High impact resistance and excellent transparency make polycarbonate the material of choice for water bottles, windshields, and eyeglasses.
In 1953, polycarbonate resin was invented twice. It was first created in Germany by Dr. Hermann Schnell of Bayer, and then, just one week later in the United States, Dr. Daniel Fox of General Electric announced his discovery. Both companies applied for a patent for the gooey substance, which hardened into a nearly unbreakable solid. Both companies agreed that whichever received the patent would pay a royalty to the other, which allowed Bayer and GE to each develop and market products based on the resin.
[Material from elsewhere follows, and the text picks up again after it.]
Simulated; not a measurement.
{"formula": "SrBiS2F", "space_group": "P4/nmm", "property": "Seebeck coefficient against doping and temperature", "of": {"carriers": "holes"}, "method": {"name": "Boltzmann equation at a constant relaxation time, on r²SCAN's bands with spin–orbit coupling and without rVV10", "program": "The DFT code and BoltzTraP2 26.3.1", "known_error": "In our tests on 18 doped crystals with gaps under 1 eV in r²SCAN, it missed 76 measured coefficients by 24 μV/K in the median, and nine in ten by under 100."}, "notes": ["BoltzTraP2 interpolated the bands from 232 k-points that symmetry leaves distinct, and misses further points near the edges by about 1 meV.", "The undoped values hang on the gap, and the coefficient above all on the assumption that electrons and holes have the same relaxation time. At 300 K they hold only for a perfect crystal, since a real one's defects can outnumber so few carriers.", "Each mass is that of one parabolic band with as many holes and the same conductivity or Seebeck coefficient. Those are of the holes alone, and count the undoped crystal's own among them.", "While one sign of carrier conducts, the coefficient depends on how the relaxation time changes with energy, and not on its length. The second set of values has scattering in proportion to the density of states, which in doped crystals missed measurements by more, nearly always falling short, and sometimes had the wrong sign.", "The highest power factor is sought among the dopings of 10¹⁷ to 10²¹ per cm³ that give the coefficient the carriers' own sign, and leave the Fermi level within 0.5 eV of the gap.", "Doping only moves the Fermi level in the static crystal's bands, which is crude at 10²¹ per cm³. Phonon drag and polarons are left out, and whether the crystal can be so doped or so heated isn't calculated.", "The remaining notes are on the crystal's structure and ground state.", "The ground state's two gaps alone don't show whether spin–orbit coupling has inverted the bands.", "Without spin–orbit coupling, the gap in r²SCAN+rVV10 of a compound of Pb, Bi or Po can be far wider than the real one, as it is in PbTe and Bi₂Te₃.", "With spin–orbit coupling a gap in r²SCAN+rVV10 is usually too narrow, unless the bands are inverted, so it needn't be nearer the real one than the gap without."], "caution": "Some of these results are doubtful; see the notes after them.", "values": {"net_doping_per_cm3": [1e+18, 1e+19, 1e+20, 1e+21], "seebeck_coefficient_microvolt_per_K": {"300 K": [509, 311, 113, 22], "600 K": [188, 360, 173, 50], "900 K": [-90, 154, 215, 81]}, "seebeck_coefficient_with_scattering_by_density_of_states_microvolt_per_K": {"300 K": [507, 310, 117, -18], "600 K": [61, 342, 155, -21], "900 K": [-178, 48, 175, -5]}, "seebeck_coefficient_by_axis_microvolt_per_K": {"a": {"300 K": [509, 311, 113, 22], "600 K": [188, 360, 173, 50], "900 K": [-90, 154, 214, 81]}, "c": {"300 K": [449, 252, 85, 48], "600 K": [433, 355, 183, 111], "900 K": [328, 389, 273, 170]}}, "conductivity_over_relaxation_time_1e18_per_ohm_m_s": {"300 K": [0.09, 0.89, 8.0, 42], "600 K": [0.15, 0.76, 7.1, 40], "900 K": [1.0, 1.1, 6.1, 37]}, "conductivity_over_relaxation_time_by_axis_1e18_per_ohm_m_s": {"a": {"300 K": [0.14, 1.3, 12, 63], "600 K": [0.22, 1.1, 11, 60], "900 K": [1.5, 1.6, 9.2, 56]}, "c": {"300 K": [0.0003, 0.0028, 0.016, 0.16], "600 K": [0.00027, 0.0018, 0.015, 0.17], "900 K": [0.0012, 0.0021, 0.016, 0.17]}}, "undoped_seebeck_coefficient_microvolt_per_K": {"300 K": -217, "600 K": -140, "900 K": -120}, "undoped_seebeck_coefficient_with_scattering_by_density_of_states_microvolt_per_K": {"300 K": -427, "600 K": -252, "900 K": -199}, "undoped_seebeck_coefficient_by_axis_microvolt_per_K": {"a": {"300 K": -218, "600 K": -140, "900 K": -120}, "c": {"300 K": 365, "600 K": 287, "900 K": 310}}, "undoped_conductivity_over_relaxation_time_1e18_per_ohm_m_s": {"300 K": 0.00053, "600 K": 0.14, "900 K": 1.0}, "undoped_conductivity_over_relaxation_time_by_axis_1e18_per_ohm_m_s": {"a": {"300 K": 0.0008, "600 K": 0.21, "900 K": 1.5}, "c": {"300 K": 1e-06, "600 K": 0.00017, "900 K": 0.0012}}, "undoped_carriers_of_each_sign_per_cm3": {"300 K": 2300000000000000.0, "600 K": 6.7e+17, "900 K": 5.5e+18}, "fermi_level_below_the_valence_band_top_eV": {"300 K": [-0.1, -0.04, 0.04, 0.32], "600 K": [-0.23, -0.12, 0.01, 0.3], "900 K": [-0.27, -0.21, -0.03, 0.27]}, "conductivity_mass_in_electron_masses": {"300 K": [0.31, 0.32, 0.35, 0.67], "600 K": [0.37, 0.37, 0.4, 0.7], "900 K": [0.44, 0.44, 0.46, 0.75]}, "seebeck_mass_in_electron_masses": {"300 K": [1.1, 1.1, 0.9, 0.73], "600 K": [0.89, 0.88, 0.82, 0.85], "900 K": [0.83, 0.83, 0.81, 0.94]}, "highest_power_factor_over_relaxation_time_1e10_W_per_m_K2_s": {"300 K": 13, "600 K": 21, "900 K": 31}, "doping_at_that_power_factor_per_cm3": {"300 K": 4e+19, "600 K": 1e+20, "900 K": 2e+20}, "seebeck_coefficient_at_that_power_factor_microvolt_per_K": {"300 K": 182, "600 K": 176, "900 K": 164}, "gap_of_these_bands_eV": 0.51}, "structure": {"origin_choice": 2, "cell": {"a": 4.03, "c": 13.905}, "sites": [["Sr", "2c", 0.25, 0.25, 0.1031], ["Bi", "2c", 0.25, 0.25, 0.6315], ["S", "2c", 0.25, 0.25, 0.3891], ["S", "2c", 0.25, 0.25, 0.81], ["F", "2a", 0.75, 0.25, 0]], "relaxed_in": "r²SCAN+rVV10", "starting_structure": "a measured one from the Crystallography Open Database"}, "ground_state": {"method": "r²SCAN+rVV10", "program": "dft", "energy_above_hull_meV_per_atom": 0, "magnetic_order": "none"}, "notes_on_the_results": {"notes": ["The undoped crystal's own electrons and holes change the coefficient by 10 μV/K or more up to 10¹⁸ per cm³ at 600 K and up to 10¹⁹ at 900 K, and the second set's often at heavier doping and lower temperature too. Those values, of which some even have their sign reversed, hang on the gap, and on giving electrons and holes the same relaxation time. r²SCAN usually makes a gap too narrow. HSE06 gives these bands a gap of 0.70 eV.", "The bands have a gap of 0.51 eV, against a gap of 1.02 eV without spin–orbit coupling.", "Within 0.3 eV of their top, the valence bands have maxima at a point near k = (0.47, 0, 0) (4 valleys). Here k is in the reciprocal axes of the conventional cell. Valleys with a barrier of under 15 meV between them count as one.", "The values without an axis are for grains of all orientations side by side. It can conduct under 5% as well along c as it does at best, so the coefficient there is of little use, and a few carriers of the other sign can set it."]}, "run_times": {"this_property": ["r²SCAN single point, 2 runs (10 atoms): 7 s (36 k-points) and 11 s (243 k-points) on 4 vCPUs (AMD EPYC).", "r²SCAN single point with band energies, 5 runs (10 atoms, 36 k-points): from 6 s (bands at 8 k-points) to 10 s (bands at 41 k-points) on 4 vCPUs (AMD EPYC), summing to 38 s.", "r²SCAN+SOC single point with band energies, 4 runs (10 atoms, 36 k-points): from 11 s (bands at 30 k-points) to 28 s (bands at 102 k-points) on 16 vCPUs (AMD EPYC), summing to 77 s.", "BoltzTraP2, band interpolation and Boltzmann transport (10 atoms, 8 bands, 232 irreducible k-points): 14 s on 4 vCPUs (AMD EPYC).", "BoltzTraP2, band interpolation and search for valleys (10 atoms, 8 bands, 232 irreducible k-points): 11 s on 4 vCPUs (AMD EPYC).", "Together these used 26 vCPU-minutes."]}}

Polycarbonate is a thermoplastic, which is a class of polymers that turn to liquid at higher temperatures and solidify into a glass-like phase when cooled. Polycarbonates tend to begin to soften around 150 ˚C and liquefy around 300 ˚C. In spite of this property, polycarbonates are often worked at room temperature using processes similar to those used for sheet metals since polycarbonates are able to withstand large amounts of stress without cracking or breaking.
Polycarbonate has two especially valuable properties: it is highly impact resistant and extremely transparent to visible light. Unfortunately, polycarbonate is easily scratched, but with a protective coating it may be used for sunglasses, eyeglasses, automotive headlight lenses, and sports helmets. A different coating is used to make the bullet-resistant glass in cars and the bullet-proof glass that protects bank tellers. Polycarbonate was even used in the bubble helmets worn by the Apollo astronauts when they walked on the moon.
Polycarbonate is also much more commonly known. It is the polymer that makes up the containers that hold many commercial, bottled waters and also CDs, DVDs, and Blu-ray discs. Polycarbonate is marketed under the trade names Lexan and Makralon.